Notice, Charles, that I said "gentle" not "Gentile." There are plenty of Gentiles in the world. Plenty.
I didn't expect to rate this book as one of the best... I didn't realize how truly great a novel it was until about halfway through. There was a scene of sudden violence. I had grown so used to the serene mood up until that point that I reacted like... well just like I had witnessed a scene of sudden violence. My favorite Barista came to my table and asked me something, and I completely blew her off to the point where I think I offended her. I would never normally blow off my favorite Barista, but I had to... I was in shock. It wasn't until then that I reflected and realized that I had been enjoying some brilliant writing. Carson is excellent at setting scenes up to make you react the way she wants you to.
Here's another example - All four of Singer's frequent visitors arrive at once, all expecting his undivided attention. I've been in that position, both as the visitor and the visited. And our author has set us up throughout the book so that when this scene happens we empathize and feel the awkwardness from every one of the five points of view at once.
Charles - how about that Spiros Antonapoulos! Carson McCullers had Singer as this Tabula Rasa that everyone projects onto... and she gave him his OWN meta-Singer. The relationship between Singer and Antonapoulos was so thought-provoking that I'm still turning it over in my mind. How many times did YOU reread that letter that Singer wrote to his illiterate friend?
Once I went on a Winter first-date that wound up naked in an outdoor hot-tub. I was able to think, "This is one of the greatest moments I've ever experienced." It was an easy-call to make.
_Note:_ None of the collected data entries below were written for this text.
Relaxed surfaces of In2W3O12 (P213)

Miller indices refer to the conventional cell with roughly a = 11.0 Å. A slab's termination, or an adsorbate's site, needn't be the most stable one. Unless it was free, the lattice is the bulk crystal's, which may come from another functional.

A (210) slab (40 In, 240 O and 60 W atoms), relaxed in PBEsol with the first 132 atoms held:
340
Lattice="11.0707 0 0 0 24.7549 0 0 0 42.6033" pbc="T T F"
O 4.913 16.381 16.53
O 8.251 12.168 16.552
O 7.876 3.291 16.727
O 3.718 9.51 16.716
O 8.356 6.149 16.893
O 5.715 7.407 16.903
In 4.288 11.576 16.909
O 7.472 15.047 16.931
O 8.156 19.942 16.909
O 10.556 4.274 17.133
O 4.989 13.556 17.14
In 1.248 5.509 17.152
O 5.356 19.267 17.162
In 1.818 24.719 17.164
O 6.082 0.915 17.272
O 2.915 6.8 17.291
W 5.772 15.117 17.435
W 8.837 4.556 17.507
W 7.769 10.72 17.458
W 4.179 8.01 17.561
O 10.919 20.884 17.624
O 6.05 10.85 17.909
W 6.891 19.432 18.039
O 1.193 1.656 18.308
O 3.599 24.608 18.339
O 9.878 13.94 18.355
O 3.057 17.805 18.388
O 0.152 6.807 18.473
O 0.622 23.548 18.487
W 5.299 0.214 18.697
O 3.195 11.694 18.714
O 7.353 17.856 18.732
O 1.818 4.423 18.921
O 8.731 10.585 18.939
W 10.834 22.066 18.955
O 5.687 15.473 19.179
O 6.157 23.486 19.166
O 8.593 4.475 19.265
O 4.342 8.339 19.297
O 6.729 20.623 19.344
O 9.134 22.426 19.313
W 1.356 2.847 19.613
O 0.514 11.429 19.744
O 5.384 1.396 20.029
W 9.715 14.269 20.091
W 3.302 17.723 20.145
W 0.237 7.163 20.218
W 2.234 11.559 20.195
O 8.45 15.48 20.361
O 0.546 21.365 20.38
O 10.891 3.013 20.491
O 10.524 8.724 20.512
In 6.783 16.77 20.5
O 5.021 18.006 20.52
In 7.353 22.316 20.489
O 2.62 2.337 20.744
O 1.936 7.233 20.721
In 9.823 10.704 20.744
O 0.179 14.872 20.75
O 2.82 16.13 20.759
O 9.253 12.77 20.936
O 2.34 18.989 20.925
O 10.449 5.899 21.123
O 2.715 10.112 21.1
O 2.478 13.014 21.184
In 9.253 4.138 21.265
In 3.717 8.24 21.338
O 8.013 24.118 21.419
O 8.251 2.266 21.503
O 4.913 6.479 21.481
O 7.876 18.143 21.678
O 3.718 24.363 21.667
O 8.356 21.002 21.844
In 4.288 1.674 21.86
O 7.472 5.145 21.882
O 8.156 10.04 21.86
O 5.715 22.26 21.854
O 4.989 3.654 22.091
O 5.356 9.365 22.113
In 1.818 14.817 22.115
O 10.556 19.127 22.084
In 1.248 20.362 22.103
O 6.082 15.768 22.223
O 2.915 21.653 22.242
W 7.769 0.818 22.409
W 5.772 5.215 22.386
W 8.837 19.409 22.458
W 4.179 22.863 22.512
O 10.919 10.982 22.575
O 6.05 0.948 22.86
W 6.891 9.53 22.99
O 9.878 4.038 23.306
O 3.057 7.903 23.339
O 3.599 14.706 23.29
O 1.193 16.509 23.259
O 0.622 13.646 23.438
O 0.152 21.66 23.424
W 5.299 15.067 23.648
O 3.195 1.792 23.665
O 7.353 7.954 23.683
O 8.731 0.683 23.89
W 10.834 12.164 23.906
O 1.818 19.276 23.872
O 5.687 5.571 24.13
O 6.157 13.584 24.116
O 8.593 19.328 24.216
O 4.342 23.192 24.248
O 6.729 10.721 24.295
O 9.134 12.525 24.264
W 1.356 17.7 24.564
O 0.514 1.527 24.695
W 9.715 4.367 25.042
O 5.384 16.249 24.98
W 2.234 1.657 25.146
W 3.302 7.821 25.096
W 0.237 22.016 25.169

A no-brainer. This book was not like that. But there was a particular afternoon when I was walking home from classes and my friend Ed was hiding behind a post next to the theater showing Back to the Future which I hadn't wanted to see but he sprang out with my ticket in his hand and pulled me and I was sitting in the dark before I had time to know what was going on. It took me several years to realize that it was one of the best times I ever had.
You were right about this one, Charles. Thank you for your email.
P.S. If some of your friends want to order from Amaz*n.com, make sure to tell them not to read the review, for it gives the ending away.